The responses on this thread are pretty interesting.
The iPad Pro is a very different beast than the iPad - at the most basic level the 12.9" display means that it will be significantly less portable than the iPad. I mean think about it - the screen is larger than the one on the 12" MacBook.
The iPad Pro is clearly designed for professional use. Based on the demos given at the announcement, it looks like it is aimed at creatives and professionals who need to work extensively with diagrams.
Of course, everyone is arguing that there isn't any good software for this, but you need to realize that this is a essentially new product category, and time is needed to actually develop the software for the platform.
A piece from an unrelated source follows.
Crystal; System; Theory; Remark; Result
O interstitial near the amorphous Al2O3/amorphous InGaZnO4 interface; 3.9 Å into the amorphous InGaZnO4 from interface 1, bonded to 1 Ga + 2 O at charge +2, bonded to 1 Ga + 2 In at charge -2; HSE06; "one site in one model; its depth differs with its charge; this method missed its lab check; includes rebonding"; "vertical level above valence band of amorphous InGaZnO4 (charge +1 to 0) 3.19 eV; relaxation energy after the vertical transition (charge +1 to 0) 1.93 eV; mass-weighted displacement ΔQ between the charge states (+1/0) 21.5 amu^½ Å"
near-interface oxygen vacancy in a-SiO2/a-InGaZnO4, structural model 2; 1.2 Å into the amorphous InGaZnO4 from interface 1, at a site bonded to 1 In + 2 Zn; HSE06; "one site in one model; one charge is only metastable; the defect moves or rebonds away from this site; a nearby site is lower; not converged with the cell's size; a lower structure may be missing; this method missed its lab check; includes rebonding"; "vertical level above valence band of amorphous InGaZnO4 (charge +1 to +2) 1.24 eV; mass-weighted displacement ΔQ between the charge states (+2/+1) 11.6 amu^½ Å"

This is a very different approach from Microsoft, which initially decided to go the easy route and enable Desktop apps on a tablet form factor, and of course Windows 8 was the resulting disaster. Here Apple wants developers to develop, from scratch, an optimized, fully featured experience on iOS.
And in order to do that, it needed to increase RAM, enable split-screen, and add a stylus and keyboard. Because it's abundantly clear that any extensive productivity work is going to need all that. Otherwise why does Apple still spend so much time developing the MacBook and MacBook Pro?
But therein lies the key difference - the iPad Pro is designed for a touch-first, iOS first productivity experience, not a hybrid experience. And that's what Apple is trying to pull off here. Will they succeed? Microsoft is already developing a cross-platform SDK for Windows 10. Time will tell. But the iPad Pro is not a replacement for the iPad Air any more than the MacBook Air is a replacement for the MacBook Pro. It can be an alternative, but the focus is different.